▸ **Exercise details**:
The records under this task must be duplicated exactly.

........

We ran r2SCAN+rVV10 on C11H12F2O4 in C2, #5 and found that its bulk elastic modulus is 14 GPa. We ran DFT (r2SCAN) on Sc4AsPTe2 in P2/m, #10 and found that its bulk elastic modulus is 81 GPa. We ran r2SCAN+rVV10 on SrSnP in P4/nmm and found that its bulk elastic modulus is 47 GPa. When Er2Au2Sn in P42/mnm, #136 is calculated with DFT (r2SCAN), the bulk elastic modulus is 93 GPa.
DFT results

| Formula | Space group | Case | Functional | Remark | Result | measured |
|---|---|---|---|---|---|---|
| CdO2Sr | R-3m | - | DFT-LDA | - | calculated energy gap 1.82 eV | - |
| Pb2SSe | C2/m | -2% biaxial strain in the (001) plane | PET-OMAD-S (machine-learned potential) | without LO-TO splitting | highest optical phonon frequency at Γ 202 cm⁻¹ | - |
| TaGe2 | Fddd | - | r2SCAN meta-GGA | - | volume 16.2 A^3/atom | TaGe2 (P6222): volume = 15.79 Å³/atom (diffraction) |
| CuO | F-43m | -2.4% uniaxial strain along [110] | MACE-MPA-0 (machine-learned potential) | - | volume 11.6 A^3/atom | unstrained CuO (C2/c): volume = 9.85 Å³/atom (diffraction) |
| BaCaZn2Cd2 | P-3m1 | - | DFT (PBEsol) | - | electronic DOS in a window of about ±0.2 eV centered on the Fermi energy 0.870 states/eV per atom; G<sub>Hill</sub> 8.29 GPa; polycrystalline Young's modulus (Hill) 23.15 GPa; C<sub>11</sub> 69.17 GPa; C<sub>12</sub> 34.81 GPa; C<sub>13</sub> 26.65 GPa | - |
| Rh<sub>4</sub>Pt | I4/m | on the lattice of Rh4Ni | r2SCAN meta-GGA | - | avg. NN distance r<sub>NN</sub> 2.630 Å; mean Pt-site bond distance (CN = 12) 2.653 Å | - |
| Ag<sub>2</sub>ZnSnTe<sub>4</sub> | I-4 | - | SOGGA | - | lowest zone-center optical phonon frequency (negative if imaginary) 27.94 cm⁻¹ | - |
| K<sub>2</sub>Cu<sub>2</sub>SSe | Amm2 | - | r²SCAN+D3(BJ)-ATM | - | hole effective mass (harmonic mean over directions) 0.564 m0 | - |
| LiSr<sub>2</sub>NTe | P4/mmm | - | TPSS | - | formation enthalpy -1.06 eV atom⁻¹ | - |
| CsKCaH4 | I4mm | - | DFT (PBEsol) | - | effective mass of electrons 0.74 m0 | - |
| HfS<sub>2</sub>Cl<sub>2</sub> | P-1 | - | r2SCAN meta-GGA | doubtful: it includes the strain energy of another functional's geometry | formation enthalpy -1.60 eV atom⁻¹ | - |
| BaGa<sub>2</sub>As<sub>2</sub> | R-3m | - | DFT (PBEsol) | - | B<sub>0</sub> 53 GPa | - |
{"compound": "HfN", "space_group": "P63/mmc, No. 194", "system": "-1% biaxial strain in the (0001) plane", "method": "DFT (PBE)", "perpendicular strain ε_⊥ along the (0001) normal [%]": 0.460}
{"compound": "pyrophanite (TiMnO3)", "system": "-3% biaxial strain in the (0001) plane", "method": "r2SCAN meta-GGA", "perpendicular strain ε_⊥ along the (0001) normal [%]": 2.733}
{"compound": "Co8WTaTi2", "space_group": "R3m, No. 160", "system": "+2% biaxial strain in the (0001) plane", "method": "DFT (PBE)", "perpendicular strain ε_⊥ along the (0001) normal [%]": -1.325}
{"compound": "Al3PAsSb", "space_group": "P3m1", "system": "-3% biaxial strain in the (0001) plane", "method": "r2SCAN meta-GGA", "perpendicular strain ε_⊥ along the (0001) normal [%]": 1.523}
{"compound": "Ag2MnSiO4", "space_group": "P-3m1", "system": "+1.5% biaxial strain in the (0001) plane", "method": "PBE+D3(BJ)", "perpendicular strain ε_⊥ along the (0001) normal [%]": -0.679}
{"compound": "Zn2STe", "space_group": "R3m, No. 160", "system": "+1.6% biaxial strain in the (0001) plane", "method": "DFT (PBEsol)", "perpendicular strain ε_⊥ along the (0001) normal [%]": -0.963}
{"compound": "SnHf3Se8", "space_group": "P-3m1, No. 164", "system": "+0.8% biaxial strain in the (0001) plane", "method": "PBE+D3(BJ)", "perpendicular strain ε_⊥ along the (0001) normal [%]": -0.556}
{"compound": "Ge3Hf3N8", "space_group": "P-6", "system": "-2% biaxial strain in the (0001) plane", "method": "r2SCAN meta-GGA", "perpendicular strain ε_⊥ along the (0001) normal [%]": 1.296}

........

▸ **Exercise answer**:
We ran r2SCAN+rVV10 on C11H12F2O4 in C2, #5 and found that its bulk elastic modulus is 14 GPa. We ran DFT (r2SCAN) on Sc4AsPTe2 in P2/m, #10 and found that its bulk elastic modulus is 81 GPa. We ran r2SCAN+rVV10 on SrSnP in P4/nmm and found that its bulk elastic modulus is 47 GPa. When Er2Au2Sn in P42/mnm, #136 is calculated with DFT (r2SCAN), the bulk elastic modulus is 93 GPa.
DFT results

| Formula | Space group | Case | Functional | Remark | Result | measured |
|---|---|---|---|---|---|---|
| CdO2Sr | R-3m | - | DFT-LDA | - | calculated energy gap 1.82 eV | - |
| Pb2SSe | C2/m | -2% biaxial strain in the (001) plane | PET-OMAD-S (machine-learned potential) | without LO-TO splitting | highest optical phonon frequency at Γ 202 cm⁻¹ | - |
| TaGe2 | Fddd | - | r2SCAN meta-GGA | - | volume 16.2 A^3/atom | TaGe2 (P6222): volume = 15.79 Å³/atom (diffraction) |
| CuO | F-43m | -2.4% uniaxial strain along [110] | MACE-MPA-0 (machine-learned potential) | - | volume 11.6 A^3/atom | unstrained CuO (C2/c): volume = 9.85 Å³/atom (diffraction) |
| BaCaZn2Cd2 | P-3m1 | - | DFT (PBEsol) | - | electronic DOS in a window of about ±0.2 eV centered on the Fermi energy 0.870 states/eV per atom; G<sub>Hill</sub> 8.29 GPa; polycrystalline Young's modulus (Hill) 23.15 GPa; C<sub>11</sub> 69.17 GPa; C<sub>12</sub> 34.81 GPa; C<sub>13</sub> 26.65 GPa | - |
| Rh<sub>4</sub>Pt | I4/m | on the lattice of Rh4Ni | r2SCAN meta-GGA | - | avg. NN distance r<sub>NN</sub> 2.630 Å; mean Pt-site bond distance (CN = 12) 2.653 Å | - |
| Ag<sub>2</sub>ZnSnTe<sub>4</sub> | I-4 | - | SOGGA | - | lowest zone-center optical phonon frequency (negative if imaginary) 27.94 cm⁻¹ | - |
| K<sub>2</sub>Cu<sub>2</sub>SSe | Amm2 | - | r²SCAN+D3(BJ)-ATM | - | hole effective mass (harmonic mean over directions) 0.564 m0 | - |
| LiSr<sub>2</sub>NTe | P4/mmm | - | TPSS | - | formation enthalpy -1.06 eV atom⁻¹ | - |
| CsKCaH4 | I4mm | - | DFT (PBEsol) | - | effective mass of electrons 0.74 m0 | - |
| HfS<sub>2</sub>Cl<sub>2</sub> | P-1 | - | r2SCAN meta-GGA | doubtful: it includes the strain energy of another functional's geometry | formation enthalpy -1.60 eV atom⁻¹ | - |
| BaGa<sub>2</sub>As<sub>2</sub> | R-3m | - | DFT (PBEsol) | - | B<sub>0</sub> 53 GPa | - |
{"compound": "HfN", "space_group": "P63/mmc, No. 194", "system": "-1% biaxial strain in the (0001) plane", "method": "DFT (PBE)", "perpendicular strain ε_⊥ along the (0001) normal [%]": 0.460}
{"compound": "pyrophanite (TiMnO3)", "system": "-3% biaxial strain in the (0001) plane", "method": "r2SCAN meta-GGA", "perpendicular strain ε_⊥ along the (0001) normal [%]": 2.733}
{"compound": "Co8WTaTi2", "space_group": "R3m, No. 160", "system": "+2% biaxial strain in the (0001) plane", "method": "DFT (PBE)", "perpendicular strain ε_⊥ along the (0001) normal [%]": -1.325}
{"compound": "Al3PAsSb", "space_group": "P3m1", "system": "-3% biaxial strain in the (0001) plane", "method": "r2SCAN meta-GGA", "perpendicular strain ε_⊥ along the (0001) normal [%]": 1.523}
{"compound": "Ag2MnSiO4", "space_group": "P-3m1", "system": "+1.5% biaxial strain in the (0001) plane", "method": "PBE+D3(BJ)", "perpendicular strain ε_⊥ along the (0001) normal [%]": -0.679}
{"compound": "Zn2STe", "space_group": "R3m, No. 160", "system": "+1.6% biaxial strain in the (0001) plane", "method": "DFT (PBEsol)", "perpendicular strain ε_⊥ along the (0001) normal [%]": -0.963}
{"compound": "SnHf3Se8", "space_group": "P-3m1, No. 164", "system": "+0.8% biaxial strain in the (0001) plane", "method": "PBE+D3(BJ)", "perpendicular strain ε_⊥ along the (0001) normal [%]": -0.556}
{"compound": "Ge3Hf3N8", "space_group": "P-6", "system": "-2% biaxial strain in the (0001) plane", "method": "r2SCAN meta-GGA", "perpendicular strain ε_⊥ along the (0001) normal [%]": 1.296}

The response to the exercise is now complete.